▸ **Assignment**
Which lines of the records contain the word "positive"? Show each of them.

Dataset records

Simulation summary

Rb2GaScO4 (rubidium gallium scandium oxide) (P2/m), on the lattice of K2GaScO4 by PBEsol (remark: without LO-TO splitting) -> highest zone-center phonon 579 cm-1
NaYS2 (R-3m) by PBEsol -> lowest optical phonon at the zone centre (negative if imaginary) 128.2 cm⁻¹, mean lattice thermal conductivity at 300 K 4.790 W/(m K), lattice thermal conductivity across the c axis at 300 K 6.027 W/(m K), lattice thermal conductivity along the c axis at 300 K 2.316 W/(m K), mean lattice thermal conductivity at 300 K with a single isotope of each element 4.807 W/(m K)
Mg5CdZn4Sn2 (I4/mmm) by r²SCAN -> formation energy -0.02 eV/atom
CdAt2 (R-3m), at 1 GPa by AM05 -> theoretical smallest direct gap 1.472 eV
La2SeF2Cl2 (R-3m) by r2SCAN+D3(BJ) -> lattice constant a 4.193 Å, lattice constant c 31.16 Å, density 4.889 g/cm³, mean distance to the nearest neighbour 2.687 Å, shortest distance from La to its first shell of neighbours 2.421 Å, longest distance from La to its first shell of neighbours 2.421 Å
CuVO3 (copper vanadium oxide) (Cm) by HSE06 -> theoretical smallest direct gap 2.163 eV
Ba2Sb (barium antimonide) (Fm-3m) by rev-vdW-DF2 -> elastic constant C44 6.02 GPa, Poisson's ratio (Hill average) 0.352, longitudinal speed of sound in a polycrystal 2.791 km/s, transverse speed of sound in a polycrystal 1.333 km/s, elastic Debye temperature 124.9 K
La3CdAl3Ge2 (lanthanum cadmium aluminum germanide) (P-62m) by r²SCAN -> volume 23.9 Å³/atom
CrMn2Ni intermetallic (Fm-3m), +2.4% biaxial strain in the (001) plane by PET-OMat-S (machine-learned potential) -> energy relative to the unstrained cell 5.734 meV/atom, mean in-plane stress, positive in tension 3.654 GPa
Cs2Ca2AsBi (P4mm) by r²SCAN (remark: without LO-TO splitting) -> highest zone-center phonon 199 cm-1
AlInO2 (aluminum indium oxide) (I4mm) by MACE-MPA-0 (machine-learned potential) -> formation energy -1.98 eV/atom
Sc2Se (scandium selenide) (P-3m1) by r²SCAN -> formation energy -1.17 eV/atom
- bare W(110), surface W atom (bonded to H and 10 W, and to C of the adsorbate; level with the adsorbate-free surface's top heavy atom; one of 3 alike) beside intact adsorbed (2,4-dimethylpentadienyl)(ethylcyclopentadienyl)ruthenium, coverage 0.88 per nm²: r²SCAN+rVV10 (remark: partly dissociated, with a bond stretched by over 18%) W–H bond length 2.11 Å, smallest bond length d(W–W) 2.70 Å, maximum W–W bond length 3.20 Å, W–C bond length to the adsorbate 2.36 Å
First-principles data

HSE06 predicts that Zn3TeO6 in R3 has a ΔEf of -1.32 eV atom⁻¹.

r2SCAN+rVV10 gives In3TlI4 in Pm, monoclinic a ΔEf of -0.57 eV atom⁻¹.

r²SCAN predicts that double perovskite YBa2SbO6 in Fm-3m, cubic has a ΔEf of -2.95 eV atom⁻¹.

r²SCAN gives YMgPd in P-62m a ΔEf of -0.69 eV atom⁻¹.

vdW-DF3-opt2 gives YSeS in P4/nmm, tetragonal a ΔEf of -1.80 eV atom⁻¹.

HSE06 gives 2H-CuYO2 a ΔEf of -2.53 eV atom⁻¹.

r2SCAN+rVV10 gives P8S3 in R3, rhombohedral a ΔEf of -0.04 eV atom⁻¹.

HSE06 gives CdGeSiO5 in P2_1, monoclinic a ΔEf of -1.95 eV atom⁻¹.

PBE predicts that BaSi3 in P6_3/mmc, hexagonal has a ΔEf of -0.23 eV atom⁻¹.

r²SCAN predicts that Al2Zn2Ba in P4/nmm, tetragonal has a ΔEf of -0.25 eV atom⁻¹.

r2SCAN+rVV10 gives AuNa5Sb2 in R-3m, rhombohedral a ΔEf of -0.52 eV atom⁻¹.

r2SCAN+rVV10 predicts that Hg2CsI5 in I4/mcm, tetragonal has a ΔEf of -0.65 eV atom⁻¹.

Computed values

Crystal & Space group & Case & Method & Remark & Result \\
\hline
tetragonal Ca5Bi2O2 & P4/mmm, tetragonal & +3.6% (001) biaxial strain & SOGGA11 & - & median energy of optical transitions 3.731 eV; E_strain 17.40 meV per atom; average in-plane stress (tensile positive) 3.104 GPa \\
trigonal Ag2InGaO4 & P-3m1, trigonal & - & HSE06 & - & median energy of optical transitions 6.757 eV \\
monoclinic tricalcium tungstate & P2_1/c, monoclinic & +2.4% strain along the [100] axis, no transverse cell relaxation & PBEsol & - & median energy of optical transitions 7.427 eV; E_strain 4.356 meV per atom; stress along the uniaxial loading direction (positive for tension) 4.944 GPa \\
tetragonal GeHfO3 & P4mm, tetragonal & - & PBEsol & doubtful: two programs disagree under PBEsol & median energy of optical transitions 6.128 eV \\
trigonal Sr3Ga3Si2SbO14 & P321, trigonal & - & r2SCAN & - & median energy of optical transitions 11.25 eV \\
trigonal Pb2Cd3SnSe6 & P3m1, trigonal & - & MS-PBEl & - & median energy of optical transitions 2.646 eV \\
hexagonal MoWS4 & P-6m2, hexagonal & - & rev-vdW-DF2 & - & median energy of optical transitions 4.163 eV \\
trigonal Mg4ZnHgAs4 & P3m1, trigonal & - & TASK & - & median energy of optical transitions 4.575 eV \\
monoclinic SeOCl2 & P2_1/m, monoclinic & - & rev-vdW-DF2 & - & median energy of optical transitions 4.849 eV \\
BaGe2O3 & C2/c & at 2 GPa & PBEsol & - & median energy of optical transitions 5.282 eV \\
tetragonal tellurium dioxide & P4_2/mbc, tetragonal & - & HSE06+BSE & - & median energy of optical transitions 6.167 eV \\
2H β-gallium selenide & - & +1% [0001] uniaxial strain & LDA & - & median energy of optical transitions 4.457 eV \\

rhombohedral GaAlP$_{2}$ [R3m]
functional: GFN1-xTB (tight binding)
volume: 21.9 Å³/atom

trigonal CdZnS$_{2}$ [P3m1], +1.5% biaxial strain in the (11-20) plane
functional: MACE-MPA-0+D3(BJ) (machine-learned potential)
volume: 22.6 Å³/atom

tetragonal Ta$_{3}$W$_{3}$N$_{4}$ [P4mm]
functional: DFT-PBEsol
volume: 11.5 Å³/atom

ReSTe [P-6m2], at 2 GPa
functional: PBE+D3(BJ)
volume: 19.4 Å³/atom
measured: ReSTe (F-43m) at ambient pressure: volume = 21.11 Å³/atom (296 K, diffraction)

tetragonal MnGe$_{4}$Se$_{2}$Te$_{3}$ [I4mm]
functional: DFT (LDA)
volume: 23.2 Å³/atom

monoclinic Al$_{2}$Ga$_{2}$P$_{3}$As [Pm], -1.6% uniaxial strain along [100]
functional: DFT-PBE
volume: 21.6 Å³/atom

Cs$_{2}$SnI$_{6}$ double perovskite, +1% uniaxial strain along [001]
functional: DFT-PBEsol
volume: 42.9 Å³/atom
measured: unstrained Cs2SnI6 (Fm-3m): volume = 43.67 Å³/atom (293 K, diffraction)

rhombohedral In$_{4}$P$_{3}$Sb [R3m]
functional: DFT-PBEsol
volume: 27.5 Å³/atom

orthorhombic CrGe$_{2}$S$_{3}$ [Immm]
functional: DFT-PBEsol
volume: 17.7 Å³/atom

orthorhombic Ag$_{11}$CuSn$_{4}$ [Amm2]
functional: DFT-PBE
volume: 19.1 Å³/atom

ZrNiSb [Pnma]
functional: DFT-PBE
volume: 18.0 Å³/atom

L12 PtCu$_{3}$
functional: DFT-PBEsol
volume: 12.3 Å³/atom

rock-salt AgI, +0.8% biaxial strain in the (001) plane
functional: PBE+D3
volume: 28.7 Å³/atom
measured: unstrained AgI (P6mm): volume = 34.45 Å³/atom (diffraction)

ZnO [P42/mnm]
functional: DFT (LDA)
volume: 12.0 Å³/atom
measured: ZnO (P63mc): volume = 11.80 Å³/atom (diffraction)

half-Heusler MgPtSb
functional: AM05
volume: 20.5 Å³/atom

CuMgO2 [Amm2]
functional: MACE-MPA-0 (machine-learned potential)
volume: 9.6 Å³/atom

▸ **Output for this exercise**
CrMn2Ni intermetallic (Fm-3m), +2.4% biaxial strain in the (001) plane by PET-OMat-S (machine-learned potential) -> energy relative to the unstrained cell 5.734 meV/atom, mean in-plane stress, positive in tension 3.654 GPa
tetragonal Ca5Bi2O2 & P4/mmm, tetragonal & +3.6% (001) biaxial strain & SOGGA11 & - & median energy of optical transitions 3.731 eV; E_strain 17.40 meV per atom; average in-plane stress (tensile positive) 3.104 GPa \\
monoclinic tricalcium tungstate & P2_1/c, monoclinic & +2.4% strain along the [100] axis, no transverse cell relaxation & PBEsol & - & median energy of optical transitions 7.427 eV; E_strain 4.356 meV per atom; stress along the uniaxial loading direction (positive for tension) 4.944 GPa \\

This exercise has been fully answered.